Who Is — Or Was — Elena Ferrante?

Like much else for the famously pseudonymous Ferrante, the report of her demise was not as simple as it seemed.

Via Wikimedia Commons
‘Miss Napoli’ beauty pageant finalists at Naples, Italy, 1950. Via Wikimedia Commons

The literary world experienced overnight palpitations as word spread that the Italian writer Elena Ferrante, whose quartet of Neapolitan novels command a cult following and whose anonymity is part and parcel of her mystique, had died. The only problem, to paraphrase Mark Twain, is that the rumors of her demise were exaggerated. 

Like much else for the famously pseudonymous Ms. Ferrante, the report of her demise was not as simple as it seemed. Yahoo News and MSN both shared a news bulletin from the Independent informing of the passing of the authorial icon.

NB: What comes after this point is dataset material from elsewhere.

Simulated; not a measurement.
{"formula": "FeCoRhIr", "space_group": "Pmmm", "property": "orbital make-up of the electronic states", "method": {"name": "r²SCAN, with Löwdin's projections of the states", "program": "our DFT code", "known_error": "In our tests on 61 crystals, our DFT code and VASP agreed within 0.05 eV on a centre and 1 point on a share nine times in ten, but another choice of orbitals often changes a share by 10 to 60% of itself, and typically moves a centre by 0.1 eV, or by 0.3 for an early metal's d and 0.7 for a metal's p."}, "notes": ["Our DFT code projects the states on free atoms' orbitals, made orthogonal by Löwdin's method, and our own script averages over energy, so counts and shares are approximate.", "A shell's centre is the mean energy of the middle 80% of its filled states, over all its element's atoms, and its marks are the means around their 10% and 90% points. Its count includes its share of the bonds, so a formally empty shell has one too.", "Energies are from the Fermi level, and states are counted down to −12 eV. A shell may have gaps between its marks, so its centre is a mean and needn't be a level. Weight in a distant band can pull a mark far out, and the centre too.", "Densities of states are of both spins, and are converged to about 5%, except beside narrow peaks and in dips. Those at the Fermi level are averaged over about 0.1 eV, so beside a steep edge they take in its tail.", "The rest of the states lies in shells that aren't named, such as most elements' outer s, or in no orbital, as between the atoms. Most metals' empty p shells aren't projected on, so their neighbours' counts and shares take in part of that weight.", "These states are calculated without spin–orbit coupling, which would split Ir 5d.", "The remaining notes are on the crystal's structure and ground state.", "r²SCAN puts the magnetic metals Cr, Fe and Co too low in energy beside many of their compounds, so one that has been made can seem unstable, most of all where that element is among its competing phases.", "r²SCAN can give a metal moments that are too large, or that the real one lacks, and can choose the wrong order."], "caution": "The crystal's structure or ground state is in some doubt; see the notes after the results.", "structure": {"cell": {"a": 3.422, "b": 3.898, "c": 3.901}, "sites": [["Fe", "1a", 0, 0, 0], ["Co", "1g", 0, 0.5, 0.5], ["Rh", "1d", 0.5, 0, 0.5], ["Ir", "1f", 0.5, 0.5, 0]], "relaxed_in": "r²SCAN", "starting_structure": "a calculated one from the Alexandria database"}, "values": {"filled_shells": {"Fe 3d": {"electrons_per_atom": 6.4, "centre_eV": -3.63, "lower_mark_eV": -5.6, "upper_mark_eV": -1.1}, "Co 3d": {"electrons_per_atom": 7.5, "centre_eV": -3.08, "lower_mark_eV": -5.2, "upper_mark_eV": -0.8}, "Rh 4d": {"electrons_per_atom": 8.4, "centre_eV": -2.91, "lower_mark_eV": -5.5, "upper_mark_eV": -0.7}, "Ir 5d": {"electrons_per_atom": 8.1, "centre_eV": -3.19, "lower_mark_eV": -5.6, "upper_mark_eV": -0.7}}, "states_at_the_fermi_level_per_eV_per_atom": 0.56, "mean_states_per_eV_per_atom_in_ranges_from_the_fermi_level": {"−1.5 to 0 eV": 1.17, "−0.3 to 0 eV": 0.8, "0 to 0.3 eV": 0.51, "0 to 1.5 eV": 1.04}, "shares_at_the_fermi_level_percent": {"Ir 5d": 27, "Rh 4d": 25, "Co 3d": 25, "Fe 3d": 11, "the rest": 12}, "states_at_the_fermi_level_per_eV_per_atom_of_its_element": {"Fe 3d": 0.25, "Co 3d": 0.56, "Rh 4d": 0.56, "Ir 5d": 0.62}}, "ground_state": {"method": "r²SCAN", "program": "our DFT code", "energy_above_hull_meV_per_atom": 67, "magnetic_order": "antiferromagnetic"}, "notes_on_the_results": {"notes": ["Within 1.5 eV of the Fermi level the density of states, per eV and atom and averaged over about 0.1 eV, is highest (1.61) at +1.40 eV. Within 1.5 eV of the Fermi level it is lowest (0.48) at +0.10 eV.", "The remaining notes are on the crystal's structure and ground state.", "In its magnetic order, a distortion strains the crystal by up to 0.5%, which is averaged out in the structure that is given."]}, "run_times": {"this_property": ["Our DFT code, r²SCAN single point with density of states (8 atoms, 490 k-points, 2,736-point k-mesh for the density of states, spin-polarised): 1.9 min on 16 vCPUs (AMD EPYC)."]}}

The source was a Twitter account ascribed to her Italian publisher, Sandro Ferri. Mr. Ferri founded Edizione e/o, the publishing house whose work Ms. Ferrante has come to define. 

After word went out, the Press Gazette reported that the account posted an update that read, “This account is a hoax created by Italian journalist Tommasso De Benedetti.” The journalist Alex Shepherd subsequently tweeted that the American arm of Edizione e/o told him, “As far as I know, she’s fine.” The Independent rapidly deleted the article, followed by Yahoo and MSN. 

It is not Mr. De Benedetti’s first time adding fuel to the misinformation fire. In a 2012 interview with the Guardian, he observed that “Twitter works well for deaths.” He would know, having previously promulgated fraudulent tidings of the deaths of Pope Francis, Fidel Castro, and director Pedro Almodóvar.

Mr. De Benedetti’s names his purpose as exploration of “how weak the media was in Italy.” In 2010, he published a question-and-answer session with Philip Roth — himself a master of blurring the line between fact and fiction — that included the author of “Portnoy’s Complaint” calling President Obama “nasty, vacillating and mired in the mechanics of power.”

That never happened: Mr. Obama awarded Roth a National Humanities Medal that same year, and the author was a stalwart supporter of the president. In 2008, Mr. Obama told the Atlantic, “I always joke that my intellectual formation was through Jewish scholars and writers,” specifying “Philip Roth who helped shape my sensibility, or some of the more popular writers like Leon Uris.” 

With fake interviews with Eli Wiesel, Mikhail Gorbachev, and the Dalai Lama to his credit, Mr. De Benedetti is well on his way to his goal of being “Italy’s champion of the lie.” He suggested to the New Yorker’s Judith Thurman that Roth might be interested in writing a prologue to a book of his fabrications. That did not happen. 

In raising the specter of Ms. Ferrante’s death, Mr. De Benedetti tapped into one of the world’s most compelling literary mysteries. Since the publication of her first book in 1992, this unlikely literary star has refused a public persona. In a world where exposure is the coin of the realm and authors hawk books by dint of their personalities, she (if she is – or was — a she) remained hidden. 

Even as Ms. Ferrante’s books, which largely center on the turbulent  lives of women in cities like Rome and Naples, captured a widening circle of readers and found life as a series on HBO, her identity remained a closely guarded secret, fueling a cottage industry of conjecture. 

While there are no known photographs of Ms. Ferrante, she is not a recluse after the mode of Thomas Pynchon and J.D. Salinger. She conducts interviews via emails mediated by Edizione e/o, and her collection “Frantumaglia: A Writer’s Journey” contained glimmers of the autobiographical. It was billed as “a vibrant and intimate self-portrait of a writer at work.” 

A breakthrough in efforts to detect the person behind the phenomenon seemingly transpired in 2010, when the New York Review of Books scrutinized Ezizione’s e/o tax filings and identified translator Anita Raja as the real Ferrante. Others have argued that Mrs. Raja’s husband, the author Domenico Starone, is the author of modern classics like “My Brilliant Friend” and “Days of Abandonment.”

Canvassing Ms. Ferrante’s interviews for the New Yorker, the literary critic James Wood goes only so far as to conjecture “that she grew up in Naples, and has lived for periods outside Italy. She has a classics degree; she has referred to being a mother. One could also infer from her fiction and from her interviews that she is not now married.”

In a 2015 interview with the Paris Review, Ms. Ferrante explained how anonymity unlocked her creativity. Once she “knew that the completed book would make its way in the world without me” and that “nothing of the concrete, physical me would ever appear beside the volume,” she saw “something new about writing. I felt as though I had released the words from myself.”